I will start with gratitude. Great is your faithfulness to each other! This week, we were able to continue to check in with parishioners, our neighbors through Welcome Table, and the congregations surrounding us. Many of you were following up with each other, and that is so good. Welcome Table continued to deliver food and diapers in even greater numbers than usual in order to help catch up with needs. Our Trinity Center team for this Sunday is ready to go and serve our neighbors facing housing insecurity downtown. This coming week, Child, Inc.’s Head Start program will return to our campus to an undamaged facility.

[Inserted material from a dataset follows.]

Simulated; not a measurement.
{"property": "nucleation of a metal on a surface: a small cluster, flat against heaped", "metal": "Bi", "atoms": 2, "substrate": "Ru(0001), with a quarter layer of O in hcp hollows (2×2)", "series": ["Bi clusters on Ru(0001), with a quarter layer of O in hcp hollows (2×2), by the number of atoms", "Clusters of 2 atoms on Ru(0001), with a quarter layer of O in hcp hollows (2×2), by the metal", "Clusters of 2 Bi atoms, by the substrate"], "slab": "The slab was cut from the bulk crystal, with 4 atomic layers. The lowest 2 are held at the bulk's places. Its cell has 68 atoms.", "method": "Plane-wave PAW DFT, with a dipole correction, a 3×3 k-mesh and 0.15 eV of Gaussian smearing, from which the energies are extrapolated to none. r²SCAN+rVV10 (cutoff 570 eV) chose the structures. RPBE (510 eV) and PBEsol (510 eV) relaxed those again wherever they give a value, with no wider search. All are on r²SCAN+rVV10's lattice. In the DFT code each final energy had a search for lower electronic states with collinear spins, which doesn't try every magnetic order. There is no spin–orbit, zero-point or thermal term, and no vibrations were calculated. The free atom is in each method's lowest state, which needn't be the real atom's.", "search": "The learned potentials PET-MAD-S v1.6.0 and PET-OMat-S v1.0.0 (with D3) and a third one relaxed 350 random, grown and altered starts, and any that split or came within 4.3 Å of its periodic image was dropped. r²SCAN+rVV10 at 450 eV on a 2×2 k-mesh shifted off Γ began to relax 11 of their low structures, and went on with 6, of which 4 had the full settings. A potential also chose some of the relaxations' steps, but every structure here ends on DFT's own forces (at most 0.06 eV/Å, or 0.08 in the other relaxed methods).", "definitions": "A cluster is heaped if an atom sits on top of others, or stands over 1.2 Å above one and clearly further from the slab, so an upright one counts. Any other is called flat, and can be tilted, puckered or even three-dimensional. Either may be a saddle. One under which a bond of the slab has parted counts apart, as reacted. Reactions, alloying and defects weren't searched for. But for their difference, the energies are of the lower of flat and heaped, and a positive binding is a gain.", "known_errors": "This method missed our own marks against measurements. In r²SCAN+rVV10, dimers' binding on metals had a median error of 47% (0.09 eV; always guessing the measured median gives 34%), too strong in 6 of 14, with the right sign in 10 of 11 changes over 0.1 eV. Lone atoms' binding, nearly all on metals, had a median error of 26% (0.53 eV; always guessing the measured median gives 15%), too strong in 21 of 26, with the right sign in 48 of 62 changes over 0.1 eV. Whether the flat cluster of six is the lower gave the observed wetting in 50 of 59 pairs, and wrongly said 'wets' in 9 and 'does not wet' in 0, while guessing that metals alone are wetted gets 50. No nitride, silica or passivated face was among these. A search of twice the effort from another seed, on 25 random pairs of this sort, ended over 0.1 eV lower for 8 of 129 structures and as much higher for 1 (by at most 1.2 eV, or 11% of that one's binding against free atoms). It found 6 forms that the first hadn't, and missed 3. With a denser mesh (and a metal one layer thicker) or a wider sheet, the binding per atom of 12 clusters of four against free atoms moved by at most 0.09 eV (2%). Heaped less flat moved by at most 0.11 eV (10% of its mean size), but for one case whose new search missed the lowest heap, by 2.0 eV.", "doubts": ["Some of these results are doubtful; see the notes after them."], "energies_eV": {"heaped less flat, for the whole cluster (positive if flat is lower)": {"r²SCAN+rVV10": 3.07, "RPBE": 2.5, "PBEsol": 3.21}, "binding per atom, against lone adatoms": {"r²SCAN+rVV10": -0.12, "RPBE": -0.15, "PBEsol": -0.1}, "binding of the last atom, against a lone adatom": {"r²SCAN+rVV10": -0.25, "RPBE": -0.29, "PBEsol": -0.2}, "binding per atom, against free atoms": {"r²SCAN+rVV10": 3.61, "RPBE": 2.86, "PBEsol": 3.96}}, "agreement_on_the_sign": {"heaped less flat, for the whole cluster (positive if flat is lower)": "all 3 methods agree", "binding per atom, against lone adatoms": "all 3 methods agree"}, "structures_in_r²SCAN+rVV10": {"surface_cell_ang": [[10.79, 0.0], [-5.39, 9.34]], "flat": {"shape": "a line", "raised_atoms": 0, "distances_between_neighbours_ang": [3.21], "each_atom's_nearest_in_the_slab_ang": ["Ru 2.69, Ru 2.70, Ru 2.92, O 3.06, O 3.09", "Ru 2.69, Ru 2.70, Ru 2.93, O 3.06"], "heights_over_the_clean_slab's_highest_atom_but_H_ang": [1.18, 1.18], "largest_move_of_a_slab_atom_but_H_ang": 0.17, "bader_charge_e": 0.71, "atoms'_Hirshfeld_moments_muB": [0.0, 0.0], "moment_of_the_cell_muB": 0.0, "work_function_eV": 4.54, "binding_within_the_cluster_lifted_off_and_frozen_eV": 1.53, "binding_of_that_frozen_cluster_to_the_slab_eV": 5.68, "distance_to_its_periodic_image_ang": 7.6, "atoms_from_its_middle_ang": ["Bi -1.61 0.00 0.00", "Bi 1.61 0.00 0.00"], "nearest_slab_atoms_ang": ["Ru 2.72 -0.87 -2.28", "Ru -2.73 -0.87 -2.28", "Ru 1.40 1.45 -2.27", "Ru -1.41 1.45 -2.27", "Ru 0.00 -0.90 -2.27", "O -2.74 -2.60 -1.15", "O 2.73 -2.60 -1.15", "O -0.01 2.39 -1.13"]}, "heaped": {"shape": "a line", "raised_atoms": 1, "distances_between_neighbours_ang": [2.83], "each_atom's_nearest_in_the_slab_ang": ["O 5.09", "Ru 2.71, Ru 2.71, Ru 2.71"], "heights_over_the_clean_slab's_highest_atom_but_H_ang": [3.97, 1.14], "largest_move_of_a_slab_atom_but_H_ang": 0.12, "bader_charge_e": 0.3, "atoms'_Hirshfeld_moments_muB": [1.5, -0.1], "moment_of_the_cell_muB": 3.6, "work_function_eV": 4.23, "binding_within_the_cluster_lifted_off_and_frozen_eV": 2.13, "binding_of_that_frozen_cluster_to_the_slab_eV": 2.01, "distance_to_its_periodic_image_ang": 10.8, "atoms_from_its_middle_ang": ["Bi 0.02 0.00 1.42", "Bi -0.02 0.00 -1.42"], "nearest_slab_atoms_ang": ["Ru -1.34 0.77 -3.66", "Ru -0.02 -1.53 -3.66", "Ru 1.31 0.77 -3.66"]}}, "lone_adatom": {"binding_against_the_free_atom_eV": {"r²SCAN+rVV10": 3.73, "RPBE": 3.01, "PBEsol": 4.06}, "in_r²SCAN+rVV10": {"each_atom's_nearest_in_the_slab_ang": ["Ru 2.71, Ru 2.71, Ru 2.71"], "heights_over_the_clean_slab's_highest_atom_but_H_ang": [1.15], "largest_move_of_a_slab_atom_but_H_ang": 0.11, "bader_charge_e": 0.38, "atoms'_Hirshfeld_moments_muB": [0.0], "moment_of_the_cell_muB": 0.0, "work_function_eV": 4.83}}, "free_atom's_unpaired_electrons": {"r²SCAN+rVV10": 3.0, "RPBE": 3.0, "PBEsol": 3.0}, "clean_slab_in_r²SCAN+rVV10": {"work_function_eV": 5.3}, "notes_on_the_results": {"doubts": ["The clean slab is magnetic in r²SCAN+rVV10, which may be an artefact, and the energies there include whatever of that magnetism the metal quenches."]}, "run_times": ["relaxations with a learned potential, and not DFT, 6 runs (69 to 70 atoms): 1 to 9 s each on one shared H100.", "search for a cluster's structures on the learned potential PET-MAD-S v1.6.0, 2 runs (69 to 70 atoms): 250 to 369 s each on 8 vCPUs (AMD EPYC, Intel Xeon).", "search for a cluster's structures on the learned potential PET-OMat-S v1.0.0, 2 runs (69 to 70 atoms): 84 to 252 s each on 8 vCPUs (AMD EPYC, Intel Xeon).", "r²SCAN+rVV10 points of a first look at a cluster, in the DFT code, 9 runs (69 to 70 atoms): 121 to 159 s each on 8 vCPUs (AMD EPYC 9755).", "r²SCAN+rVV10 points of a first look at a cluster (first steps chosen on PET-MAD-S v1.6.0, corrected to them), in the DFT code, 2 runs (70 atoms): 183 to 189 s each on 8 vCPUs (AMD EPYC 9755).", "r²SCAN+rVV10 points of a first look at a cluster (first steps chosen on PET-OMat-S v1.0.0, corrected to them), in the DFT code, 6 runs (69 to 70 atoms): 113 to 161 s each on 8 vCPUs (AMD EPYC 9755).", "r²SCAN+rVV10 points that relax a cluster, with the search for lower states (first steps chosen on PET-MAD-S v1.6.0, corrected to them), in the DFT code, 2 runs (70 atoms): 1,666 to 2,996 s each on 16 vCPUs (AMD EPYC).", "r²SCAN+rVV10 points that relax a cluster, with the search for lower states (first steps chosen on PET-OMat-S v1.0.0, corrected to them), in the DFT code (70 atoms): 4,879 s on 16 vCPUs (AMD EPYC 9755).", "r²SCAN+rVV10 points that relax a cluster, with the search for lower states, in the DFT code, 3 runs (69 to 70 atoms): 2,869 to 3,170 s each on 16 vCPUs (Intel Xeon, Intel Xeon 6975P-C).", "RPBE points that relax a cluster, with the search for lower states (first steps chosen on PET-MAD-S v1.6.0, corrected to them), in the DFT code, 2 runs (70 atoms): 701 to 808 s each on 16 vCPUs (AMD EPYC 9755, Intel Xeon 6975P-C).", "PBEsol points that relax a cluster, with the search for lower states (first steps chosen on PET-MAD-S v1.6.0, corrected to them), in the DFT code, 2 runs (70 atoms): 340 to 637 s each on 16 vCPUs (AMD EPYC, Intel Xeon).", "r²SCAN+rVV10 single points of a cluster lifted off its slab, with the search for lower states, in the DFT code, 2 runs (2 atoms): 99 to 110 s each on 8 vCPUs (AMD EPYC 9755, Intel Xeon).", "r²SCAN+rVV10 relaxation of a clean slab (68 atoms): 922 s on 16 vCPUs (AMD EPYC).", "test of whether clusters break a slab's bonds, on the learned potential PET-MAD-S v1.6.0 (72 atoms): 90 s on 4 vCPUs (Intel Xeon).", "test of whether clusters break a slab's bonds, on the learned potential PET-OMat-S v1.0.0 (72 atoms): 55 s on 4 vCPUs (Intel Xeon).", "drawing of a cluster's random starts, 14 runs (69 to 74 atoms): 2 to 6 s each on 4 vCPUs (AMD EPYC, Intel Xeon).", "r²SCAN+rVV10 points that relax a cluster (first steps chosen on PET-OMat-S v1.0.0, corrected to them), in the DFT code (69 atoms): 114 s on 8 vCPUs (AMD EPYC 9755).", "RPBE relaxation of a clean slab, 2 runs (68 atoms): 31 to 399 s each on 16 vCPUs (AMD EPYC).", "RPBE points that relax a cluster, with the search for lower states, in the DFT code (69 atoms): 432 s on 16 vCPUs (Intel Xeon).", "PBEsol relaxation of a clean slab, 2 runs (68 atoms): 29 to 449 s each on 16 vCPUs (AMD EPYC).", "PBEsol points that relax a cluster, with the search for lower states, in the DFT code (69 atoms): 555 s on 16 vCPUs (AMD EPYC 9755).", "r²SCAN+rVV10 single point of a clean slab, with the search for lower states, in the DFT code (68 atoms): 1,071 s on 16 vCPUs (AMD EPYC).", "r²SCAN+rVV10 states of a free atom in the DFT code (1 atoms): 66 s on 8 vCPUs (AMD EPYC).", "RPBE single point of a clean slab, with the search for lower states, in the DFT code (68 atoms): 249 s on 16 vCPUs (AMD EPYC).", "RPBE states of a free atom in the DFT code (1 atoms): 24 s on 8 vCPUs (AMD EPYC).", "PBEsol single point of a clean slab, with the search for lower states, in the DFT code (68 atoms): 247 s on 16 vCPUs (AMD EPYC).", "PBEsol states of a free atom in the DFT code (1 atoms): 16 s on 8 vCPUs (AMD EPYC)."]}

Your faithfulness to each other was not only evident in the ways you got on the phone or on the road to reach out. It was evident in the ways you continued to come together online and as we restarted in person worship to be with each other in prayer and learning together. This week, we kicked off a Wednesday night Lenten Series in which we are listening to the voices of Black women mystics. We could not have chosen a better time to do this listening to the voices of those whose courage in making deep inner journeys is matched by their courage in making outer journeys to break down the barriers of systemic oppression. Mysticism energizes and orients us for the work of resistance to oppression because it offers a healing and hopeful vision grounded in relationship with God and it recenters us in relationship to each other and creation. Listening to the voices of mystics supports us in our listening to those suffering with us in the human journey when we think we can bear the suffering and pain of grief no longer. Come, listen with us, and keep praying together!
Today, not all is well with us. Some in our communities continue to be without water after the storm; many more face a ruinous loss of wages coupled with elevated utilities bills. Our wounds as communities and individuals are open and need tending. Most of us are worn out, stressed out, and out of sorts. And yet, we at St. James’ are a faithful and resilient people, called by God in Christ to give of ourselves in different ways at different moments.
This might just be a moment when you need to open your hands to receive. We come to the table acknowledging that we are limited human beings with real needs for nourishment, consolation, and belonging. Your opening of your hands to receive may be a great gift to another who needs to give or who needs permission to open their own clenched fists and to seek for themselves some critical something. When we say, “wherever you are on your journey of faith, you are welcome at this table,” we speak with the conviction that the healing of the Christ’s body that happens when we are together happens because each of us is offering “our selves, our souls and bodies,” wounded and broken as they are, to the work of Love. You do not have to feel strong or happy or hopeful or like you have anything at all to give to come to this table. You are just beloved. Come, rest, receive, and become new. This is where we will find the great depth of our resilience and our surprising capacity to reach out to our neighbors.
May the Spirit of God be poured out to overflowing in our hearts and in our communities so that we might find ourselves to be a people not alone, but walking the way of love together.